By May, there was optimism on both sides that the deal would happen. “Other than the fact the activation at the stadium was obviously working for us, one of the things that really moved this along was that this is a stadium where the sponsor benefits and angles were designed from the inside out,” said Richard Hong, MetLife vice president of global brand and marketing services, describing the adaptability of the proposal.

GETTY IMAGES
The naming rights announcement was timed to coincide with the Jets-Giants preseason game.
MetLife Field was briefly suggested as a name, but MetLife Stadium won out quickly. Attorneys for each side exchanged signed pages of a document of almost 200 pages in early August. Last week’s announcement was timed to coincide with the Jets-Giants preseason game to follow.

“I’m in a state of combined elation and relief,” said Lamping, asked to describe his emotions after a 4 1/2-year sales process.

Selling a name to the “New Meadowlands” included dynamics that will likely never again combine at one facility: two teams sharing a venue, an earlier deal being pilloried by media accounts of potential naming-rights partners Allianz’s Nazi ties during World War II, and a recession that devastated many potential naming-rights partners and cut marketing budgets to the bone.

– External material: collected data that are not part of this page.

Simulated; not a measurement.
{"material": "amorphous Ti₆₇W₂₄Si₉ oxide", "nominal_atomic_percent": {"O": 69.14, "Si": 2.78, "Ti": 20.68, "W": 7.41}, "how_its_cells_were_made": "The learned potential PET-MAD-S 1.6 cooled 6 melts of about 99 atoms (starting temperature 2700 to 3100 K) at 60 to 68 K/ps, with its pressure corrected to DFT's, to 45% of their starting temperature, and then to 300 K in a few ps. VASP, in r²SCAN+rVV10 without spin, then relaxed each glass's atoms and volume at 0 K. Springs kept the hot anions from pairing. So fast a quench leaves more disorder than a real glass has, and the composition may really crystallise or unmix.", "cells": 6, "density": {"method": "The volume that VASP's r²SCAN+rVV10 gave after the learned potential's quench.", "known_error": "It was 4% from the measured density (root mean square) in 45 oxide glasses and dense films.", "g_per_cm3": 4.4}, "thermal_conductivity": {"method": "Calculated by the harmonic theory of Allen and Feldman, in r²SCAN+rVV10 without spin, by our plane-wave PAW DFT code. That relaxed each cell's atoms again at its volume, to 0.003 eV/Å, and found its force constants by perturbation theory, at 500 eV and Γ. They were interpolated to 4×4×4 wavevectors, with the long-ranged forces of the Born charges. A mode's diffusivity sums its couplings to the others by the heat flux, and we gave that sum's delta function a Gaussian's standard deviation of 1.2 to 1.3 meV, which is four spacings of the lower half of the modes. The modes have Bose–Einstein statistics, and the structure is frozen at every temperature. Anharmonicity, the long free paths of sound waves, any electrons' heat and a film's interfaces are left out.", "known_error": "It usually reads low, and it failed its check on films. For about 55 bulk oxide glasses at room temperature, it gave a median 0.8 of the measured value, and 0.65 to 1.1 for eight in ten. About a quarter of those were measured as diffusivities, which we multiplied by our own heat capacities. For 19 oxide and nitride films the median was 0.8 too, but that range was 0.5 to 1.6, and it predicted the changes between one laboratory's films no better than assuming none. In–Zn and In–Ga–Zn oxides read 0.45 to 0.75, and no oxide of Hf or Zr could be checked. Other temperatures are nearly unchecked, and the cold values can be much lower still, as Si₃N₄'s was at 100 K.", "numerical_tests": "In tests on three to fourteen oxide cells each, other k-points, a higher cutoff or HSE06 moved the value at 300 K by under 2%. Twice the atoms moved Al₂O₃'s by 2%, and SiO₂'s by −1 ± 8%. VASP's force constants, with our own sum, agreed within 3% in two cells.", "cautions": ["Some of these results are doubtful; see the notes after them."], "at_300_k_w_per_m_k": 0.796, "its_standard_error_over_the_cells": 0.03, "by_cell_at_300_k_w_per_m_k": {"1": 0.901, "2": 0.764, "3": 0.837, "4": 0.771, "5": 0.703, "6": 0.799}, "thermal_diffusivity_at_300_k_mm2_per_s": 0.361, "by_temperature_w_per_m_k": {"100 K": 0.385, "150 K": 0.538, "200 K": 0.65, "250 K": 0.733, "300 K": 0.796, "400 K": 0.879, "500 K": 0.928, "600 K": 0.959}, "notes_on_the_results": {"cautions": ["In cell 1, some interpolated modes away from Γ are imaginary, and are left out."]}}, "minimum_thermal_conductivity": {"method": "Cahill and Pohl's formula, for comparison, with the speeds of sound from Voigt's averages of VASP's r²SCAN+rVV10 elastic constants. For those a learned potential proposed how the ions follow a strain.", "known_error": "For about 75 oxides and nitrides, the value at 300 K was a median 1.0 times the measured one, and 0.7 to 1.6 for eight in ten. Such cells' Young's moduli average about a fifth under the measured ones, so the speeds are probably a tenth low.", "longitudinal_and_transverse_speeds_km_per_s": [4.77, 2.62], "at_300_k_w_per_m_k": 0.89, "at_high_temperature_w_per_m_k": 0.99}, "thermodynamics": {"method": "Our harmonic sums over the same r²SCAN+rVV10 modes of our DFT code, at constant volume.", "known_error": "They weren't checked against measurements. They leave out anharmonicity, expansion, the glass transition and the configurational entropy.", "heat_capacity_j_per_g_k": {"100 K": 0.198, "150 K": 0.304, "200 K": 0.387, "250 K": 0.452, "300 K": 0.501, "400 K": 0.568, "500 K": 0.609, "600 K": 0.634}, "vibrational_entropy_at_300_k_j_per_k_and_mole_of_atoms": 18.2, "zero_point_energy_mev_per_atom": 77.5}, "vibrations": {"method": "Our sums over the same harmonic r²SCAN+rVV10 modes and Allen–Feldman diffusivities of our DFT code, with the cells pooled. A participation ratio is 1 where all atoms share a mode's energy equally.", "known_error": "They weren't checked against measurements. In four cells of various glasses, VASP's wavenumbers agreed within about 5 cm⁻¹ (root mean square). So small a cell describes the lowest band poorly, and overstates a localised mode's participation ratio.", "columns": ["per cent of the modes", "their mean diffusivity in mm²/s", "per cent of the conductivity at 300 K", "their mean participation ratio at Γ", "per cent of the infrared intensity at Γ, by the Born charges of every cell"], "by_wavenumber_per_cm": {"0 to 100": [8.2, 0.583, 18.4, 0.25, 0.6], "100 to 200": [15.3, 0.433, 24.6, 0.43, 3.2], "200 to 300": [17.0, 0.369, 21.6, 0.45, 9.5], "300 to 400": [15.0, 0.297, 13.9, 0.41, 13.8], "400 to 500": [11.3, 0.242, 7.4, 0.32, 14.6], "500 to 600": [8.9, 0.24, 4.8, 0.27, 16.7], "600 to 700": [7.8, 0.256, 3.7, 0.24, 19.0], "700 to 800": [5.1, 0.328, 2.4, 0.23, 10.0], "800 to 900": [4.8, 0.342, 1.9, 0.22, 7.4], "900 to 1000": [4.6, 0.246, 1.0, 0.15, 3.7], "1000 to 1100": [2.1, 0.124, 0.2, 0.07, 1.6]}}, "dielectric_response": {"method": "Perturbation theory in r²SCAN+rVV10 by our DFT code, on a shifted 2×2×2 mesh, with the ions' part from the harmonic modes at Γ. One soft mode can dominate that part in a cell, so these are medians over every cell.", "known_error": "These weren't themselves checked against measurements. In 356 oxide cells both constants were a median 2% above those of a method in VASP, whose static constant erred by about 25% against measured oxides. That one was 1.6 to 1.8 times too high for five of nine films with much La or Zr, and only 0.4 to 0.6 of the four highest measured constants, those of Nb₂O₅, SrTa₂O₆, LaLuO₃ and a bismuth borate.", "electronic_dielectric_constant": 4.47, "static_dielectric_constant": 19.3, "mean_born_charges_e": {"O": -2.38, "Si": 4.12, "Ti": 5.2, "W": 6.13}}, "run_times": ["r²SCAN+rVV10 relaxation, perturbation theory with a field and Allen–Feldman sums in our DFT code, 6 runs (97 to 101 atoms): 481 to 743 s each on 16 vCPUs (AMD EPYC)."]}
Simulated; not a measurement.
{"formula": "Rb2Cd2SbP", "space_group": "P-6m2", "property": "relaxed structure and formation energy", "method": {"name": "r²SCAN+rVV10", "program": "dft"}, "notes": ["A learned potential took the relaxation's first steps, and DFT finished it. No distortion of lower symmetry was looked for, except any that an order of spins or orbitals brings, so the crystal may be unstable against one.", "The values with spin–orbit coupling rest on a further run, with no atom moved. All the others leave it out.", "The hull is built from a list of measured and predicted phases of these elements, in the same method. Most of those were relaxed by a learned potential and then loosely by DFT, which in a few left the potential's cell as it was.", "A label such as Cd1 counts that element's sites, in the structure's order.", "Our list of phases has no other structure of this formula, so none was compared."], "caution": "Some of these results are doubtful; see the notes after them.", "structure": {"cell": {"a": 4.645, "c": 10.622}, "sites": [["Rb", "2g", 0, 0, 0.2386], ["Cd", "1c", "1/3", "2/3", 0], ["Cd", "1f", "2/3", "1/3", 0.5], ["Sb", "1d", "1/3", "2/3", 0.5], ["P", "1e", "2/3", "1/3", 0]], "relaxed_in": "r²SCAN+rVV10", "before_relaxation": {"source": "a calculated one from the Open Quantum Materials Database", "space_group": "P-6m2", "cell": {"a": 4.683, "c": 10.776}, "sites": [["Rb", "2g", 0, 0, 0.2396], ["Cd", "1c", "1/3", "2/3", 0], ["Cd", "1f", "2/3", "1/3", 0.5], ["Sb", "1d", "1/3", "2/3", 0.5], ["P", "1e", "2/3", "1/3", 0]]}}, "values": {"formation_energy_eV_per_atom": -0.427, "energy_above_hull_meV_per_atom": 60, "cohesive_energy_eV_per_atom": 2.2, "band_gap_eV": 0.0, "states_at_fermi_level_per_eV_per_atom": 0.02, "unenhanced_sommerfeld_coefficient_mJ_per_K2_per_mol_of_atoms": 0.05, "density_g_per_cm3": 4.59, "volume_Å3_per_atom": 33.09, "magnetic_order": "none", "formation_energy_with_spin_orbit_eV_per_atom": -0.428, "band_gap_with_spin_orbit_eV": 0.0, "states_at_fermi_level_with_spin_orbit_per_eV_per_atom": 0.006, "dimensions_of_bonding": 3, "is_polar": false, "nearest_neighbours_Å": {"Cd–P": 2.68, "Cd–Sb": 2.68, "Rb–P": 3.69}, "neighbours": {"Rb": "3 P at 3.69 Å, 6 Cd (3 at 3.69 and 3 at 3.86 Å) and 3 Sb at 3.86 Å", "Cd1": "3 P at 2.68 Å [CdP₃ trigonal plane]", "Cd2": "3 Sb at 2.68 Å [trigonal plane]", "Sb": "3 Cd at 2.68 Å and 6 Rb at 3.86 Å", "P": "3 Cd at 2.68 Å and 6 Rb at 3.69 Å [PCd₃Rb₆ tricapped trigonal prism]"}, "lowest_mixture_of_other_formulas": [{"formula": "RbCdP", "space_group": "P4/nmm", "share_of_atoms": 0.5, "formation_energy_eV_per_atom": -0.465, "structure_is_from": "Alexandria"}, {"formula": "RbCdSb", "space_group": "P4/nmm", "share_of_atoms": 0.5, "formation_energy_eV_per_atom": -0.508, "structure_is_by_analogy": true}], "energy_above_that_mixture_meV_per_atom": 60}, "notes_on_the_results": {"notes": ["The states at the Fermi level are averaged over about 0.1 eV. Its bands overlap so little that this average may be what gives it most of them, so they and the Sommerfeld coefficient are only rough.", "Through its 3 P, Cd1 shares corners with 6 Cd (Cd–P–Cd 120°). That count leaves out Rb and Sb.", "The formation energy is relative to bcc Rb, hcp Cd, rhombohedral Sb and black P (measured enthalpies usually start from red P or else from white P, which lies higher).", "No lower state came from starting with parallel spins.", "Any gap is under 0.05 eV, as the valence and conduction bands touch or nearly do.", "With spin–orbit coupling any gap is at most 0.02 eV.", "Its bands, in r²SCAN+rVV10, touch or overlap only slightly, and that functional can close a real gap."], "on_the_method": {"known_error": "On compounds with a large volume per atom in our tests, it missed measured formation enthalpies by 0.06 eV per atom and volumes by 1.7% on average. Its competing phases and elements may have used any of our builds. Put on one zero, their energies agreed within 0.13 meV per atom in nine of ten, but about one magnetic run in fifty ended in another state."}}, "run_times": {"relaxation_and_ground_state": ["The learned potential PET-MAD, first guess at the structure, which DFT may not use (6 atoms): 10 s on 4 vCPUs (Intel Xeon).", "r²SCAN+rVV10 single point, 5 runs (6 atoms): from 9 s (256 k-points, light settings) to 25 s (256 k-points, spin-polarised, light settings) on 4 vCPUs (Intel Xeon), summing to 94 s.", "r²SCAN+rVV10 relaxation (6 atoms, 256 k-points, 4 steps): 19 s on 4 vCPUs (Intel Xeon).", "r²SCAN+rVV10 single point with band energies, 2 runs (6 atoms, 324 k-points): 18 s (bands at 114 k-points) and 24 s (bands at 321 k-points) on 16 vCPUs (Intel Xeon).", "r²SCAN+rVV10 single point with band energies, 2 runs (6 atoms, 324 k-points): 17 s (bands at 9 k-points) and 30 s (bands at 21 k-points) on 4 vCPUs (Intel Xeon).", "r²SCAN+rVV10 single point with density of states (6 atoms, 147 k-points, 1,176-point k-mesh for the density of states): 43 s on 4 vCPUs (Intel Xeon).", "r²SCAN+rVV10+SOC single point with density of states (6 atoms, 147 k-points, 1,176-point k-mesh for the density of states): 58 s on 16 vCPUs (Intel Xeon).", "r²SCAN+rVV10+SOC single point with band energies (6 atoms, 147 k-points, bands at 9 k-points): 20 s on 16 vCPUs (Intel Xeon).", "Together these used 46 vCPU-minutes."]}}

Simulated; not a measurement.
{"formula": "K3AgCu2Br8", "space_group": "P-3m1", "property": "relaxed structure and formation energy", "method": {"name": "r²SCAN+rVV10", "program": "dft"}, "notes": ["A learned potential took the relaxation's first steps, and DFT finished it. No distortion of lower symmetry was looked for, except any that an order of spins or orbitals brings, so the crystal may be unstable against one.", "The hull is built from a list of measured and predicted phases of these elements, in the same method. Most of those were relaxed by a learned potential and then loosely by DFT, which in a few left the potential's cell as it was.", "In our tests the cohesive energies of 22 transition metals missed by 0.4 eV per atom on average, and a compound carries its elements' errors in proportion.", "The states at the Fermi level are averaged over about 0.1 eV.", "A label such as K1 counts that element's sites, in the structure's order.", "The formation energy is relative to bcc K, fcc Ag, fcc Cu and solid Br₂.", "Our list of phases has no other structure of this formula, so none was compared.", "r²SCAN binds monovalent Cu in halides too weakly against divalent Cu and the metal, by 0.3 to 0.5 eV for each Cu atom in our tests against measurement. So it makes the real CuCl, CuBr and CuI unstable, and halides with less Cu too stable.", "Without a U, r²SCAN+rVV10 can turn an insulating oxide or halide with moments into a metal.", "r²SCAN+rVV10 can give a metal moments that are too large, or that the real one lacks, and can choose the wrong order."], "values": {"formation_energy_eV_per_atom": -1.032, "energy_above_hull_meV_per_atom": 61, "cohesive_energy_eV_per_atom": 2.89, "band_gap_eV": 0.0, "states_at_fermi_level_per_eV_per_atom": 0.35, "unenhanced_sommerfeld_coefficient_mJ_per_K2_per_mol_of_atoms": 0.82, "density_g_per_cm3": 3.88, "volume_Å3_per_atom": 30.33, "magnetic_order": "antiferromagnetic", "kind_of_order_is_decided_in_this_method": true, "net_moment_μB_per_formula_unit": 0.0, "dimensions_of_bonding": 3, "is_polar": false, "nearest_neighbours_Å": {"Cu–Br": 2.29, "Ag–Br": 2.72, "K–Br": 3.12}, "neighbours": {"K1": "12 Br (6 at 3.59 and 6 at 4.24 Å) [KBr₁₂ icosahedron]", "K2": "10 Br (1 at 3.12, 3 at 3.41 and 6 at 3.72 Å)", "Ag": "6 Br at 2.72 Å [AgBr₆ octahedron, angles 84 to 96°]", "Cu": "4 Br (1 at 2.29 and 3 at 2.41 Å) [CuBr₄ tetrahedron, angles 98 to 119°]", "Br1": "1 Cu at 2.29 Å and 4 K (1 at 3.12 and 3 at 4.24 Å)", "Br2": "1 Cu at 2.41 Å, 1 Ag at 2.72 Å (Cu–Br–Ag 170°) and 4 K (1 at 3.41, 1 at 3.59 and 2 at 3.72 Å)"}, "shortest_distances_of_other_pairs_Å": {"K–Cu": 3.86}, "lowest_mixture_of_other_formulas": [{"formula": "KCuBr3", "space_group": "P2_1/c", "share_of_atoms": 0.714, "formation_energy_eV_per_atom": -1.048, "structure_is_by_analogy": true}, {"formula": "AgBr", "space_group": "Fm-3m", "share_of_atoms": 0.143, "formation_energy_eV_per_atom": -0.436, "structure_is_from": "the Materials Project"}, {"formula": "KBr", "space_group": "Fm-3m", "share_of_atoms": 0.143, "formation_energy_eV_per_atom": -1.979, "structure_is_from": "the Materials Project"}], "energy_above_that_mixture_meV_per_atom": 61}, "structure": {"cell": {"a": 7.274, "c": 9.269}, "sites": [["K", "1a", 0, 0, 0], ["K", "2d", "1/3", "2/3", 0.3968], ["Ag", "1b", 0, 0, 0.5], ["Cu", "2d", "1/3", "2/3", 0.8136], ["Br", "2d", "1/3", "2/3", 0.0603], ["Br", "6i", 0.1667, 0.8333, 0.6861]], "relaxed_in": "r²SCAN+rVV10", "before_relaxation": {"source": "a calculated one from the Alexandria database", "space_group": "P-3m1", "cell": {"a": 7.505, "c": 9.444}, "sites": [["K", "1a", 0, 0, 0], ["K", "2d", "1/3", "2/3", 0.3876], ["Ag", "1b", 0, 0, 0.5], ["Cu", "2d", "1/3", "2/3", 0.8036], ["Br", "2d", "1/3", "2/3", 0.0479], ["Br", "6i", 0.1675, 0.8325, 0.6798]]}}, "notes_on_the_results": {"notes": ["Through its 6 Br, Ag shares corners with 6 Cu. Through its 4 Br, Cu shares corners with 3 Ag. That count leaves out K.", "Its Fermi level lies about 0.2 eV below a gap of about 2.7 eV, with 2 holes between them for every 14 atoms."], "on_the_method": {"known_error": "On compounds with a large volume per atom in our tests, it missed measured formation enthalpies by 0.06 eV per atom and volumes by 1.7% on average. Its competing phases and elements may have used any of our builds. Put on one zero, their energies agreed within 0.13 meV per atom in nine of ten, but about one magnetic run in fifty ended in another state."}}, "run_times": {"relaxation_and_ground_state": ["The learned potential PET-MAD, first guess at the structure, which DFT may not use (14 atoms): 10 s on 4 vCPUs (AMD EPYC).", "r²SCAN+rVV10 single point, 2 runs (14 atoms): 21 s (100 k-points, light settings) and 33 s (18 k-points, spin-polarised) on 4 vCPUs (Intel Xeon).", "r²SCAN+rVV10 single point, 14 runs: from 6 s (14 atoms, 144 k-points, light settings) to 56 s (28 atoms, 72 k-points, spin-polarised, light settings) on 16 vCPUs, summing to 5.5 min.", "r²SCAN+rVV10 relaxation, 2 runs (14 atoms, 100 k-points): 15 s (5 steps) and 33 s (spin-polarised, 4 steps) on 16 vCPUs (Intel Xeon).", "r²SCAN+rVV10 single point with band energies (14 atoms, 288 k-points, bands at 74 k-points, spin-polarised): 78 s on 16 vCPUs (Intel Xeon).", "Together these used 2.1 vCPU-hours."]}}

“Now we have another piece of real estate to sell and a game this weekend between our two teams, so I’m not sitting back,” said Lamping ahead of last Saturday’s scheduled preseason game.

Wasserman will continue to be involved in selling the corner spot being vacated by MetLife — with the others held by Pepsi, Verizon and Anheuser-Busch. Numerous sources said that while MetLife, as the first tenant in, having signed in 2008, was paying an average of $5 million a year for its corner position, the stadium is hoping to get twice as much from a new tenant. As always, pricing will vary by category, but already on the market are proposals with a top price of $12 million a year that include title rights to the New Jersey Transit station next to the gate and the 50-yard-line naming-rights suite that MetLife chose not to buy as part of its package, along with a large video display that is featured at the gate now held by MetLife.

“From the beginning, we all designed a ‘less is more’ strategy, where only five partners would get exposure in the bowl,” said Wasserman Media Group sales chief John Brody. “There can be no stronger validation of that strategy than that the first partner in would step up to naming rights.”